WHAT WOULD WHO DO, AND HOW DA YA KNOW?
By MICHAEL PERKINS
LIKE ALL PHOTOGRAPHERS, I am more or less the sum-total of the various artists who have influenced me over a lifetime. This doesn’t mean that I intentionally emulate anyone in particular (at least not consciously), but occasionally, I will notice that this or that shot suggests an approach that resembles one that’s traceable to one Grand Master or other. For example, after seeing and shooting the above storefront, it occurred to me that the classic street shooter Walker Evans might have chosen such a subject: a mad mix of cultural objects, signage and cluttered detail. On sharing this idea with a friend, I was informed that “Evans, of course, would never shoot it in color”. The remark reminded me that, while Evans’ work was, indeed, primarily in black and white, there is no reason that he’d specifically shoot it that way today, right here, right now.
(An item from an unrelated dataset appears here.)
with a mean error in a change of 0.70 eV, against a bar of 0.35 and 1.42 for predicting no change", "least_change_taken_as_resolved": "0.95 eV"}}}, "known_limit": "Where our DFT code holds a lanthanide's 4f shell in the core, it uses pslibrary's PAW files with an added f projector. That projector was set by agreement with VASP, so a repeat in VASP isn't wholly independent. Our DFT code often warns that a k-mesh, which is shifted off Γ, lacks the crystal's symmetry. For 107 bulk crystals with that warning, the HSE06 gaps were within 0.1 eV of VASP's. Its effect on the slabs is untested.", "warnings": ["The 4f electrons of Gd are held in the core, as for a trivalent atom, by pslibrary's PAW files with an added f projector that was set by agreement with VASP.", "Nothing tests how far the two crystals would react in time, or whether this interface could be grown. Other faces, endings or oxygen contents can give very different values."], "caution": "Some of these results are doubtful; see the notes after them.", "substrate": {"formula": "Rb2PtS2", "space_group": "Immm", "lattice_lengths_A": [3.641, 7.262, 9.792], "face": "(001)", "cells_in_the_ending": 1, "outer_planes_before_relaxing": "Rb, PtS₂ at 1.9 Å", "on_the_relaxed_bare_face": "each element's outermost atom lies at a depth of 0.0 Å for Rb, 1.6 Å for Pt and 1.6 Å for S", "hse06_gap_eV": 2.41, "r2scan_rvv10_gap_without_spin_orbit_coupling_eV": 1.5, "spin_orbit_coupling_included": true, "bare_ionisation_energy_eV": 2.34, "bare_electron_affinity_eV": -0.07}, "film": {"formula": "GdGaO3", "space_group": "Pnma", "lattice_lengths_A": [5.528, 7.578, 5.285], "face": "(001)", "cells_in_the_ending": 1, "outer_planes_before_relaxing": "O₂, O at 0.5 Å, Gd₂Ga₂ at 1.0 Å, O at 1.6 Å", "on_the_relaxed_bare_face": "each element's outermost atom lies at a depth of 0.0 Å for O, 0.5 Å for Gd and 0.9 Å for Ga", "note": "The lattice lengths are the unstrained crystal's, and the bare levels the strained film's.", "hse06_gap_eV": 5.82, "r2scan_rvv10_gap_without_spin_orbit_coupling_eV": 4.77, "spin_orbit_coupling_included": true, "bare_ionisation_energy_eV": 7.23, "bare_electron_affinity_eV": 1.41}, "fit": "2 cells of GdGaO₃(001) on 3 of Rb₂PtS₂(001), with [010] along [010], in 79.3 Å² and 215 atoms; the film is strained by −1.2% and −4.2% in the plane and +2.4% along its normal", "values": {"valence_offset_eV": -4.08, "conduction_offset_eV": -0.67, "work_of_separation_J_per_m2": 0.37, "shortest_distance_across_A": 2.87, "interface_dipole_eV": 0.81, "alignment": "staggered (type II), with the lower conduction edge in GdGaO₃ and the higher valence edge in Rb₂PtS₂"}, "standard_errors": {}, "definitions": {"valence_offset_eV": "The film's valence edge less the substrate's.", "conduction_offset_eV": "The film's conduction edge less the substrate's.", "work_of_separation_J_per_m2": "The energy to part the interface into two relaxed slabs, with the film still strained.", "shortest_distance_across_A": "The shortest distance between an atom of the substrate and one of the film.", "interface_dipole_eV": "How far joining raises the film's levels against the substrate's, from where a common vacuum level puts them."}, "search": ["the learned potential PET-MAD, with D3's dispersion, relaxed 32 placings, and has a work of separation of 0.45 J/m² for this one", "Rb₂PtS₂ ends, before relaxing and in one cell of its face, in Rb, PtS₂ at 1.9 Å", "GdGaO₃ ends, before relaxing and in one cell of its face, in O₂, O at 0.5 Å, Gd₂Ga₂ at 1.0 Å, O at 1.6 Å", "the potential has no spin, and was given Y in place of Gd"], "other_endings": [], "bonding": "shortest distance across 2.87 Å (O–Rb, the film's atom first); contacts within 1.17 times their covalent radii and 0.7 Å of both atoms' shortest: O–Rb 7.6 per nm² at 2.87–3.14 Å, Gd–Rb 1.3 per nm² at 3.60 Å", "structure": {"cell_A": [[0.0, 7.262, 0.0], [-10.924, 0.0, 0.0], [0.0, 0.0, 57.6]], "symbols": "Rb Pt S S Rb Rb Pt S S Rb Rb Pt S S Rb Rb Pt S S Rb Rb Pt S S Rb Rb Pt S S Rb Rb Pt S S Rb Rb Pt S S Rb Rb Pt S S Rb Rb Pt S S Rb Rb Pt S S Rb Rb Pt S S Rb Rb Pt S S Rb Rb Pt S S Rb Rb Pt S S Rb O O O Gd Ga Ga Gd O O O O O O Gd Ga Ga Gd O O O O O O Gd Ga Ga Gd O O O O O O Gd Ga Ga Gd O O O O O O Gd Ga Ga Gd O O O O O O Gd Ga Ga Gd O O O O O O Gd Ga Ga Gd O O O O O O Gd Ga Ga Gd O O O O O O Gd Ga Ga Gd O O O O O O Gd Ga Ga Gd O O O O O O Gd Ga Ga Gd O O O O O O Gd Ga Ga Gd O O O O O O Gd Ga Ga Gd O O O O O O Gd Ga Ga Gd O O O", "substrate_atoms": 75, "positions_from_the_learned_potential_A": [[-5.46, 3.63, 6.97], [-5.47, 0.0, 8.63], [-7.29, 1.52, 8.63], [-7.29, 5.74, 8.63], [-5.47, 3.63, 10.58], [-7.28, 7.26, 11.66], [-7.28, 3.63, 13.56], [-5.46, 5.16, 13.56], [-5.46, 2.1, 13.56], [-7.28, 0.0, 15.44], [-5.46, 3.63, 16.58], [-5.46, 0.0, 18.46], [-7.28, 1.53, 18.46], [-7.28, 5.74, 18.46], [-5.46, 3.63, 20.34], [-7.28, 0.0, 21.48], [-7.28, 3.63, 23.35], [-5.46, 5.16, 23.35], [-5.46, 2.1, 23.35], [-7.28, 7.25, 25.3], [-5.45, 3.63, 26.45], [-5.45, 7.25, 28.28], [-7.27, 1.51, 28.29], [-7.27, 5.73, 28.32], [-5.44, 3.61, 30.21], [-1.82, 3.63, 6.97], [-1.83, 0.0, 8.63], [-3.65, 1.52, 8.63], [-3.65, 5.74, 8.63], [-1.83, 3.63, 10.58], [-3.64, 7.26, 11.66], [-3.64, 3.63, 13.56], [-1.82, 5.16, 13.56], [-1.82, 2.1, 13.56], [-3.64, 0.0, 15.44], [-1.82, 3.63, 16.58], [-1.82, 0.0, 18.46], [-3.64, 1.53, 18.46], [-3.64, 5.74, 18.46], [-1.82, 3.63, 20.34], [-3.64, 0.0, 21.48], [-3.64, 3.63, 23.35], [-1.82, 5.16, 23.35],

In glorifying particular artists who worked primarily in one mode, we can easily make the mistake in assuming that certain quotes we cite from them on the subject were the way they always felt, every day, every second of their life, and, of course, that is absurd. In the case of Walker Evans, it may be a historical fact that the bulk of his work from the 30’s through the ’70’s, much of it simply documentary in nature, is in mono. However, it’s not demonstrably true that, besides a few stray comments, he universally disdained color or wouldn’t use it. In point of fact, toward the end of his life, he fell in love with the color work he was doing with a Polaroid SX-70 instant camera, and went out of his way to revise any earlier remarks he might have made about the medium being less authentic or “photographic” monochrome:
I don’t think that the doors (that are) open to falsehood through color are any greater than they are than through the manipulation of black and white. You can distort that, too. I’m not a ‘black-and-white’ man: I think grey is truer.
Evans was indisputably one of the most eloquent chroniclers of the the visceral impacts of social upheaval and challenge in the 20th-century, and he properly deserves his place in the pantheon of photographic pioneers. However, knowing more, and better, about all of his beliefs, of the full range of his work, is the best way of doing him honor. Ultimately, either in mono or in color, I think Walker would have liked this particular storefront window, as he had loved so many over his long career, simply because it was speaking in the same language as his camera, and his unerring eye.